John Gray in New Statesman:
When the interwar Conservative leader and three-time prime minister Stanley Baldwin was asked if any great thinker had influenced him, he replied: “Sir Henry Maine”. The Victorian jurist, Baldwin continued, interpreted the history of society as a grand advance from societies based on hierarchy and status to ones founded on contract and consent: an inspiring vision of human progress. Then, what looked like an expression of puzzlement came over the wily elder statesman’s face. “Or was it,” he asked, “the other way round?”

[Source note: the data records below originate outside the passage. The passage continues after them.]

Calculated properties

According to HSE06, a (010) slab of CaO2 (#33) (7.2 Å film) has a nearest-neighbor distance averaged over all atoms of 1.734 angstrom, a slab thickness between the outermost nuclei of 5.625 angstrom and a separation of the closest pair of atoms of 1.453 angstrom.

According to r2SCAN, a (110) slab of Ti4Nb3 (#139) (4.6 Å film) has a nearest-neighbor distance averaged over all atoms of 2.616 angstrom, a slab thickness between the outermost nuclei of 2.220 angstrom and a separation of the closest pair of atoms of 2.612 angstrom.

At the PBEsol level, a (111) slab of CmPd3 (#221) (4.7 Å film) (remark: not the ground state) shows a nearest-neighbor distance averaged over all atoms of 2.773 angstrom, a slab thickness between the outermost nuclei of 2.648 angstrom and a separation of the closest pair of atoms of 2.733 angstrom.

According to r2SCAN, a (100) slab of Ca2Pd2Cu (#43) (9.6 Å film) has a nearest-neighbor distance averaged over all atoms of 2.668 angstrom, a slab thickness between the outermost nuclei of 8.771 angstrom and a separation of the closest pair of atoms of 2.465 angstrom.

At the HSE06+D3 level, a sheet of CaMgP2Se6 (R3) (2 layers) shows a nearest-neighbor distance averaged over all atoms of 2.321 angstrom, a vertical height h between the lowest and highest atoms of 10.50 angstrom and a mean interlayer spacing ⟨d⟩ of 6.994 angstrom.

According to r²SCAN+D3(BJ), a sheet of ordered In0.5Ga0.5S0.5Se0.5 (#8) (1 layer) has a nearest-neighbor distance averaged over all atoms of 2.424 angstrom, a vertical height h between the lowest and highest atoms of 3.151 angstrom, an a of 3.813 angstrom and a b-axis length of 10.41 angstrom.

At the PBEsol level, the (11-20) surface of VS (P-6m2) (10.9 Å film) shows a nearest-neighbor distance averaged over all atoms of 2.331 angstrom, a slab thickness between the outermost nuclei of 9.691 angstrom and a separation of the closest pair of atoms of 2.292 angstrom.

According to r2SCAN, a (100) slab of YInSe3 (#11) (13.9 Å film) has a nearest-neighbor distance averaged over all atoms of 2.641 angstrom, a slab thickness between the outermost nuclei of 12.03 angstrom and a separation of the closest pair of atoms of 2.518 angstrom.

At the r2SCAN level, a (100) slab of Sr3Zn2Sn2 (#71) (11.4 Å film) shows a nearest-neighbor distance averaged over all atoms of 2.924 angstrom, a slab thickness between the outermost nuclei of 9.506 angstrom and a separation of the closest pair of atoms of 2.399 angstrom.

At the r2SCAN level, a (110) slab of Nb2IrPd (#123) (6.0 Å film) shows a nearest-neighbor distance averaged over all atoms of 2.702 angstrom, a slab thickness between the outermost nuclei of 4.077 angstrom and a separation of the closest pair of atoms of 2.649 angstrom.

According to PBEsol, a (110) film of Ta3Ag2 (about 7 Å thick, with Au for the outermost Ag) has a nearest-neighbor distance averaged over all atoms of 2.760 angstrom, a vertical height h between the lowest and highest atoms of 4.744 angstrom and a shortest interatomic distance between a substituted site and the remainder of the film of 2.797 angstrom.

At the PBEsol level, a (101) slab of SrGa6 (#125) (4.8 Å film) shows a nearest-neighbor distance averaged over all atoms of 2.603 angstrom, a slab thickness between the outermost nuclei of 4.145 angstrom and a separation of the closest pair of atoms of 2.464 angstrom.

According to r2SCAN, the (10-10) surface of Hf2AlC MAX phase (P63/mmc) (8.4 Å film) has a nearest-neighbor distance averaged over all atoms of 2.366 angstrom, a slab thickness between the outermost nuclei of 7.005 angstrom and a separation of the closest pair of atoms of 2.183 angstrom.

According to r2SCAN, a (11-20) slab of HfNiP (#194) (7.4 Å film) has a nearest-neighbor distance averaged over all atoms of 2.319 angstrom, a slab thickness between the outermost nuclei of 5.760 angstrom and a separation of the closest pair of atoms of 2.098 angstrom.

At the PBEsol level, a (110) slab of La6CN2 (#2) (6.2 Å film) shows a nearest-neighbor distance averaged over all atoms of 2.410 angstrom, a slab thickness between the outermost nuclei of 4.785 angstrom and a separation of the closest pair of atoms of 2.328 angstrom.

According to r2SCAN, a (10-10) slab of ZrPtSi (#186) (3.6 Å film) has a nearest-neighbor distance averaged over all atoms of 2.513 angstrom, a slab thickness between the outermost nuclei of 2.242 angstrom and a separation of the closest pair of atoms of 2.378 angstrom.

At the PBEsol level, a (100) slab of TaCo3 (#139) (3.6 Å film) shows a nearest-neighbor distance averaged over all atoms of 2.344 angstrom, a slab thickness between the outermost nuclei of 2.170 angstrom and a separation of the closest pair of atoms of 2.290 angstrom.

According to HSE06, a (11-20) slab of SnGeSiO6 (#149) (4.8 Å film) has a nearest-neighbor distance averaged over all atoms of 1.768 angstrom, a slab thickness between the outermost nuclei of 4.211 angstrom and a separation of the closest pair of atoms of 1.658 angstrom.

At the r2SCAN level, a (110) slab of ordered Zr0.5Ti0.5Fe (#123) (6.4 Å film) (remark: doubtful) shows a nearest-neighbor distance averaged over all atoms of 2.605 angstrom, a slab thickness between the outermost nuclei of 4.881 angstrom and a separation of the closest pair of atoms of 2.552 angstrom.

According to r2SCAN, the (100) surface of ThCuPO (P4/nmm) (11.6 Å film) has a nearest-neighbor distance averaged over all atoms of 2.299 angstrom, a slab thickness between the outermost nuclei of 9.972 angstrom and a separation of the closest pair of atoms of 2.252 angstrom.

At the HSE06 level, the (001) surface of LiGaSi2O6 (C2/c) (7.4 Å film) shows a nearest-neighbor distance averaged over all atoms of 1.666 angstrom, a slab thickness between the outermost nuclei of 6.900 angstrom and a separation of the closest pair of atoms of 1.550 angstrom.

According to PBEsol, a (110) film of Y3Pt2Ni (about 12 Å thick ({110} on the underlying cubic axes), with Ir for the outermost Pt) has a nearest-neighbor distance averaged over all atoms of 2.827 angstrom, a vertical height h between the lowest and highest atoms of 9.807 angstrom and a shortest interatomic distance between a substituted site and the remainder of the film of 2.758 angstrom.

At the r2SCAN level, a (10-10) slab of Sc4RhInGa2 (#166) (6.8 Å film) shows a nearest-neighbor distance averaged over all atoms of 2.733 angstrom, a slab thickness between the outermost nuclei of 5.778 angstrom and a separation of the closest pair of atoms of 2.508 angstrom.

At the PBEsol level, a (100) film of LaCoNiAs2 (about 8 Å thick, with Ce for the outermost La) shows a nearest-neighbor distance averaged over all atoms of 2.416 angstrom, a vertical height h between the lowest and highest atoms of 6.679 angstrom and a shortest interatomic distance between a substituted site and the remainder of the film of 2.830 angstrom.

At the r2SCAN level, a (010) slab of TiMo8 (#12) (4.4 Å film) shows a nearest-neighbor distance averaged over all atoms of 2.542 angstrom, a slab thickness between the outermost nuclei of 2.373 angstrom and a separation of the closest pair of atoms of 2.510 angstrom.

According to PBEsol, a (010) film of TiVO4 (about 8 Å thick ({100} on the underlying tetragonal axes), with Se for the outermost O) has a nearest-neighbor distance averaged over all atoms of 1.869 angstrom, a vertical height h between the lowest and highest atoms of 8.669 angstrom and a shortest interatomic distance between a substituted site and the remainder of the film of 2.455 angstrom.

According to r2SCAN, a (100) slab of SrMg2PtIn (#107) (6.6 Å film) has a nearest-neighbor distance averaged over all atoms of 2.774 angstrom, a slab thickness between the outermost nuclei of 4.664 angstrom and a separation of the closest pair of atoms of 2.583 angstrom.

According to r2SCAN, a (100) slab of NiCu5 (#12) (7.5 Å film) has a nearest-neighbor distance averaged over all atoms of 2.443 angstrom, a slab thickness between the outermost nuclei of 6.131 angstrom and a separation of the closest pair of atoms of 2.429 angstrom.

According to r2SCAN, a (10-10) slab of SrCeN2 (#166) (10.4 Å film) has a nearest-neighbor distance averaged over all atoms of 2.293 angstrom, a slab thickness between the outermost nuclei of 9.155 angstrom and a separation of the closest pair of atoms of 1.988 angstrom.

According to HSE06+D3, a sheet of MgBi2F12 (#2) (2 layers) has a nearest-neighbor distance averaged over all atoms of 1.976 angstrom, a vertical height h between the lowest and highest atoms of 16.12 angstrom and a mean interlayer spacing ⟨d⟩ of 8.556 angstrom.

According to r2SCAN, a (010) slab of Ti2GaSi3 (#38) (5.3 Å film) has a nearest-neighbor distance averaged over all atoms of 2.535 angstrom, a slab thickness between the outermost nuclei of 4.041 angstrom and a separation of the closest pair of atoms of 2.427 angstrom.

According to r2SCAN, the (100) surface of Mg4RhNi (I422) (9.3 Å film) has a nearest-neighbor distance averaged over all atoms of 2.589 angstrom, a slab thickness between the outermost nuclei of 8.218 angstrom and a separation of the closest pair of atoms of 2.552 angstrom.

It is a story worth retelling, for it illustrates the slipperiness of ideas in politics and the guile of politicians in contriving a public image of themselves. An astute, calculating operator, Baldwin presented himself as a bluff, pipe-smoking pig-breeder who ambled into power. Boris Johnson strikes a more elaborate pose. A facade of dishevelled clownery gives the impression he may be impersonating Harold Lloyd, the silent-era movie comedian and stuntman who was shown regularly blundering into deadly peril and miraculously surviving to take the stage again on another day. Look more closely at Johnson and you may glimpse a pensive Charlie Chaplin impersonating Lloyd. Somewhere beneath layers of masks a master shape-shifter is at work, eluding his legions of enemies and entrancing his audience.
A man who takes Lucretius’s De Rerum Natura with him on holiday, as the Prime Minister is reported to have done last year, does not sound given to instinctive cheerfulness. Beneath his boosterish, buoyant persona, one suspects a brooding fatalism. The ancient Roman poet-philosopher taught a cold serenity in the storms of life. The question for Johnson is whether he can withstand a whirlwind of forces he is unable to control.